Paper Jams — How to Avoid a Costly Service Call

Do you have a copie that has been jamming more lately?  If you do, you know how frustrating paper jams are.  Paper jams are one of the most common reasons people will even go out and buy a new copier.  Before you spend $10k on a new copier, maybe we can help with the paper issues that’s giving you this desire!

Here are a few things to check if you get a lot of paper jams.

1) What paper do you use?  If you are using the cheapest copy paper, try a brand name paper which may cost $5 to $10 more a case and see if the problem goes away.  If it does, the paper was the issue.  Cheap paper feels slick and thin.  There’s no real texture to the page and because of this, the rollers have trouble gripping the page and this is the source for probably 50% of paper jam issues.

2) How long has the paper been in the machine?  Even if you buy the better paper, if it has been in the machine for weeks or months, it can still collect a lot of humidity.  When you open a ream, you should try and keep the rest of the ream that is unused in a ziplock bag.  Only load paper for the maximum of 1 week.

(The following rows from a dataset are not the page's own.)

First-principles data

* Ni2SiGe (Pmc21): SevenNet-0 (machine-learned potential) compression modulus 148 GPa
* CdHgS4Zn2 (P3m1, no. 156): PBE compression modulus 58 GPa
* C3Ge2Mo (P63mc, no. 186): PET-OMat-S (machine-learned potential) compression modulus 174 GPa
* Br3Cl3Ru2 (Amm2, no. 38): vdW-DF-C09 compression modulus 30 GPa
* AgAu2Br8Li (P-1, no. 2): SevenNet-0+D3(BJ) (machine-learned potential) compression modulus 18 GPa
* Pb3STe2 (I4/mmm, no. 139): PET-MAD-S 1.6 (machine-learned potential) compression modulus 41 GPa
* Al5Cu3Zn2 (Cm, no. 8): PET-OMAD-S (machine-learned potential) compression modulus 95 GPa
* Ag4NiPdSn2 (Pm, no. 6): MACE-MPA-0 (machine-learned potential) compression modulus 83 GPa
* hexagonal-diamond Ge: MACE-MPA-0 (machine-learned potential) compression modulus 77 GPa [measured: Ge (diamond, Fd-3m): bulk modulus = 77.2 GPa (298 K)]
* Rh: PBEsol compression modulus 297 GPa [measured: bulk modulus = 280 GPa (fcc, 298 K, annealed)]
* GeSc2Te4 (Cccm): PET-OMat-S (machine-learned potential) compression modulus 46 GPa
* rock salt CTi: GFN1-xTB (tight binding) compression modulus 273 GPa [measured: bulk modulus = 242 GPa (NaCl structure, from elastic constants)]
* AlBa2NbO6 (Fm-3m, no. 225): SevenNet-0 (machine-learned potential) compression modulus 153 GPa
* Cl12Cs4GeSn (R-3m, no. 166): PBEsol compression modulus 11 GPa
* AsGaInSb (R3m, no. 160): PBEsol compression modulus 54 GPa
* B4Ga3LaO12 (R32, no. 155): SevenNet-l3i5 (machine-learned potential) compression modulus 163 GPa
* AuCu3-type Sn3Y (Pm-3m, no. 221), fixed YIn3 cell: r2SCAN compression modulus 79 GPa
* Cd2MgS4Zn (P3m1, no. 156): MACE-MPA-0+D3(BJ) (machine-learned potential) compression modulus 60 GPa
* AlN2Y (P4/mmm, no. 123), fixed YScN2 cell: PET-OMat-S (machine-learned potential) compression modulus 127 GPa
* Al2CS (R3m): PBEsol compression modulus 98 GPa
* CdS5Zn4 (R3m, no. 160): PET-MAD-S 1.6 (machine-learned potential) compression modulus 71 GPa
* Bi2Li5Na (P3m1, no. 156), fixed NaLi5Sb2 cell: PET-OMat-S+D3(BJ) (machine-learned potential) compression modulus 34 GPa
* BSb (F-43m, no. 216): rev-vdW-DF2 compression modulus 96 GPa
* CdI2 (P42/nmc), on the lattice of HgI2: LDA compression modulus 18 GPa [measured: unstrained CdI2 (CdI2 type, P-3m1): bulk modulus = 18.04 GPa (298 K, isothermal, Hill average of single-crystal elastic constants, Brillouin scattering)]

First-principles data

compound	symmetry	theory	volume [Å³ per atom]
trigonal ReMoS3Se	P3m1, #156	optB88-vdW	18.9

Calculated properties

| compound | symmetry | case | functional | result | lab value |
|---|---|---|---|---|---|
| Pd2Ni2GeSi3 | Pm, No. 6 | -1.5% biaxial strain in the (001) plane, other dimensions held | DFT-PBE | electronic density of states near the Fermi level (within about 0.2 eV) 0.338 states/eV per atom; E_strain 7.226 meV/atom; average in-plane normal stress (+ tensile, − compressive) -5.516 GPa | - |
| ScGaN2 | R-3m | - | SevenNet-0+D3(BJ) (machine-learned potential) | frequency of the lowest Γ-point optical mode (negative values denote imaginary frequencies) 133.8 cm^-1 | - |
| Ni2P | P-62m, No. 189 | - | WC | electronic density of states near the Fermi level (within about 0.2 eV) 0.609 states/eV per atom | - |
| Sr2ZnMoO6 | Fm-3m, No. 225 | +1.5% biaxial strain in the (110) plane | DFT-PBEsol | volume per atom 12.6 Å³/atom | unstrained Sr2ZnMoO6 (I4/m): volume 12.46 Å³/atom (diffraction) |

## HgZn₂SeTe₂ (P3m1), +1.5% isotropic strain within the (10-10) plane
r2SCAN results
cell volume per atom: 29.3 Å^3/atom

## ε-silver vanadium oxide
PBE results
ΔHf: -1.94 eV per atom

## TiCuAl (P3m1)
PET-OMat-S (machine-learned potential) results
Hill-averaged shear modulus GH: 30.95 GPa
E_Hill: 83.93 GPa
elastic tensor component C11: 143.4 GPa
elastic tensor component C12: 60.78 GPa
elastic tensor component C13: 65.39 GPa
elastic tensor component C33: 220.1 GPa

## AuCuAl₂O₄ (gold copper aluminum oxide) (P-6m2), at 9 GPa
PBEsol results
cell volume per atom: 10.0 Å^3/atom

## Sr₃Ru₂CrO₉ (strontium ruthenium chromium oxide) (Cmcm)
PBE+U results
magnetic moment: 0.00 μB/atom

## intermetallic LaCu₂ (P6/mmm), at 1.5 GPa
PBEsol results
cell volume per atom: 19.3 Å^3/atom
experiment: LaCu2 (P6/mmm) at ambient pressure: volume 20.76 Å³/atom (diffraction)

## ZnGeTi2O6 (R3), -3% biaxial strain in the (0001) plane
r2SCAN results
remark: doubtful
E_strain: 13.59 meV/atom

## CaPt5 (P6/mmm)
PBEsol results
cell volume per atom: 17.8 Å^3/atom

## MgZnO₂ (magnesium zinc oxide) (Cm), +1.2% [010] uniaxial strain
rigid-ion Morse (force field) results
cell volume per atom: 11.9 Å^3/atom

## FeIr₂Ni₄Ge (iron iridium nickel germanide) (P4/mmm)
MACE-MPA-0 (machine-learned potential) results
bulk modulus B: 221 GPa

## intermetallic FeCoGa₂ (P4/mmm), -3.6% [110] uniaxial strain
PBEsol results
mean strain normal to the load axis: 1.158 %

## Co2GeSi (Pmn21)
PBEsol results
density ρ: 7.536 g/cm3
mean nearest-neighbor separation: 2.290 Å
cell length a: 2.967 Å
b: 5.411 Å
cell parameter along the c axis: 5.999 Å
Co-site bond length averaged over the 10 nearest neighbours: 2.522 Å

## Bi₃SbS₃Te₃, nanosheet, under an in-plane biaxial strain of +2%
PBE results
remark: doubtful
E_vac − E_VBM: 5.78 eV

## Sn₂SSe (Pmn2₁), +3% isotropic strain within the (010) plane
LDA results
harmonic mean of the directional hole effective masses: 0.564 m_0

## AlBAsSb (R3m)
PBE results
cell volume per atom: 21.2 Å^3/atom

## CsKSnCl6 (P42/mmc)
PBEsol results
cell volume per atom: 29.0 Å^3/atom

3) Did you set the paper sizes and weights correctly in the driver?  If you tell the copier a page is 11″ and it’s actually 14″ it will jam because it will have paper covering the sensors after the 11″ that it expects.   If you have copy paper selected, but you are putting in 60lb cardstock, the fuser grabs too tight and a jam is pretty much a guarantee.

If you have checked out these 3 items and you’re still getting jams, it’s probably time to take a look at the machine itself.  You will want to have the pick up rollers looked at to make sure they still have some “tread” left.  You could also have other issues like the mylar strip being seperated or the fuser rollers being worn.  You could also have sensor issues creating a “false paper jam.”  Service techs trained on your machine are best at determining what specific issue you are facing with your copier.